The constitution of Brezet's "state" said "the flag of the Free State of the Counani remains square, red, charged in the center with a five-rayed white star," i.e., the same flag Fuligni attributes to Gros's state minus the black hoist. Brezet's coat of arms was likewise the same as Gros's, minus the black chief. Fuligni attributes the change to the public's identification of black with the then-rampant anarchist movement that was terrorizing much of Europe at the time.
Joseph McMillan, 19 August 2002

Fulgni says exactly: "Adolphe Brezet, who once was was a military man, signed his decrees with the indian name Uayana Assu. Just after the Boer War, he renamed the Independent Guiana Republic the Free State of Counani, probably in tribute to the Orange Free State. The flag was changed too, becoming square with red field, but keeping the white star." So, if the star could be "kept", it must have existed on the previous flag.
Olivier Touzeau, 20 August 2002

Free State of Counani, 1890s-1903 image by Joe McMillan and Peter Hans van den Muijzenberg, 11 September 2014

I recently unearthed a newspaper article regarding this country and its flag. The article appeared in "The Tacoma [Washington] Times" on 29 January 1916 under the title "South American Republic At War With Germany". The article states that Counani's "... independence dates from 1886".

The gist of the article states the "Republic" declared War on Germany in September 1914 and that its President, Adolph Bresset Beaufort, and the entire 300-man army of the "Republic" had gone to France to fight with the Allies and that they participated in the charge of the Foreign Legion at Bois Sabot. Beaufort is described as "a French colonel banished to Guiana many years ago for a political crime".

The article pictured the National flag and a map of the location of the country. Attached is a scan of the flag. If anyone wants a scan of the full article, email me off-list.
Dave Martucci, 10 August 2014

This appears to show the flag as a rectangle. That would in a way match the constitution that said that the shape of the flag remained the same, as previous flags appear to have been rectangular as well. But then, it also seems to have said that the flag was square, and for flags that's unlikely to express that it's not a circle or a triangle, as rectangularness is already the default for flags. I wonder what that constitution really said, in what language?

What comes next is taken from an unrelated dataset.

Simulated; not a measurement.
{"formula": "YMnFeP2", "space_group": "I-4m2", "property": "electric field gradients and quadrupole couplings", "method": {"name": "r²SCAN", "program": "dft", "known_error": "In our tests on 74 crystals, none a known magnet or with a U, 83 quadrupole couplings lay typically 10% from the measured ones, but small ones can be far off, and in four salts with nearly degenerate d orbitals Fe's Mössbauer splittings were mostly 1.6 to 3 times too large."}, "notes": ["The gradients are for atoms at rest. Vzz is the tensor's principal value of largest size. A coupling is the size of eQVzz/h, for the isotope's tabulated quadrupole moment Q (Stone, IAEA, INDC(NDS)-0833, 2021).", "The gradients are those of the magnetic state, whose order, uneven filling of the orbitals or slight distortion can give a site a gradient or an asymmetry that the structure's symmetry forbids. Where it makes a site's atoms differ, the largest is given. An NQR line leaves out the hyperfine field of that order, which would split it.", "The remaining notes are on the crystal's structure and ground state.", "r²SCAN puts the magnetic metals Cr, Fe and Co too low in energy beside many of their compounds, so one that has been made can seem unstable, most of all where that element is among its competing phases.", "r²SCAN can give a metal moments that are too large, or that the real one lacks, and can choose the wrong order."], "caution": "Some of these results are doubtful; see the notes after them.", "structure": {"cell": {"a": 3.857, "c": 9.993}, "sites": [["Y", "2a", 0, 0, 0], ["Mn", "2c", 0, 0.5, 0.25], ["Fe", "2d", 0, 0.5, 0.75], ["P", "4e", 0, 0, 0.3739]], "relaxed_in": "r²SCAN", "starting_structure": "a calculated one from the Alexandria database"}, "values": {"sites": {"Y": {"Vzz_1e21_V_per_m2": -3.26, "asymmetry": 0.32}, "Mn": {"Vzz_1e21_V_per_m2": -1.27, "asymmetry": 0.75, "Vzz_axis": "at right angles to c", "isotope": "55Mn", "quadrupole_coupling_size_MHz": 10.1, "highest_NQR_line_MHz": 2.8}, "Fe": {"Vzz_1e21_V_per_m2": 1.63, "asymmetry": 0.99}, "P": {"Vzz_1e21_V_per_m2": 5.56, "asymmetry": 0.41}}}, "ground_state": {"method": "r²SCAN", "program": "dft", "energy_above_hull_meV_per_atom": 176, "magnetic_order": "antiferromagnetic"}, "notes_on_the_results": {"notes": ["By Löwdin's projections, Mn's d orbitals hold 5.94 electrons, and dxy + dx²−y² − (dxz + dyz)/2 − dz² is +0.01, with z along the axis of Vzz. These counts move charge from anions to cations, so they compare only between sites with like neighbours, and to about 0.03 electron. A positive imbalance makes Vzz more positive, but uneven p orbitals, which aren't counted, often outweigh it.", "At Y, Fe and P, a coarser mesh of k-points may change the gradient by up to a quarter, or by 0.04 × 10²¹ V/m² where it is small.", "Where the asymmetry is near 1, Vzz's sign and axis say little.", "The remaining notes are on the crystal's structure and ground state.", "In its magnetic order, a distortion strains the crystal by up to 1.2%, which is averaged out in the structure that is given."]}, "run_times": {"this_property": ["r²SCAN single point with electric field gradients, 2 runs (10 atoms, spin-polarised): 1.8 min (1,400 k-points) and 2.2 min (2,640 k-points) on 16 vCPUs (AMD EPYC).", "r²SCAN single point (10 atoms, 600 k-points, spin-polarised): 43 s on 16 vCPUs (AMD EPYC).", "Together these used 76 vCPU-minutes."]}}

Anyway, I kept the ratio of the depiction of the previous rectangular flag: 2:3. I wonder, though, whether there couldn't be an argument for 3:5. In a curious twist of events, at Amazon a "magFlags Free State of Counani between 1904 - 1912" is on offer. It's said to be both 90x150 cm and 3x5 ft, which are both 3:5 ratios. Its illustration, however, shows a square flag.
http://www.amazon.com/Flag-State-Counani-1904-1912-90x150cm/dp/B00G7N36MI

A specimen of one of the stamps we mentioned was offered on eBay some time ago:
http://www.ebay.ca/itm/Local-Post-Free-State-Of-COUNANI-French-Guyana-Brazil-One-Stamp-Rare-/221390906773 (image archived). It shows the arms, rather than the flag, though, which indeed show a red shield with a white five-pointed star.

In http://issuu.com/scduag/docs/gad12009 it's claimed the 19th and 20th century nation are one and the same, I think, and was formally called Counani already much earlier. The way navigation is implemented on this site makes it very hard for me to read it, though, so I may have missed proof of dubiousness, or otherwise missed relevant information.

Peter Hans van den Muijzenberg, 11 September 2014


Free State of the Counani, 1990s

Free State of Counani, 1990s  image by Joseph McMillan

Fuligni goes on to note the revival of the Counani idea in Paris in the 1990s with a self-described "Constitutional Executive in Exile of the Free State of the Counani," a pseudo-state ostensibly intended to challenge Brazilian treatment of the Indians of Amapa' and environmental damage. This group's flag is the same as the first flag of Independent Guiana--green with the French tricolor in the hoist--with the addition of the white star from the later flags on the center.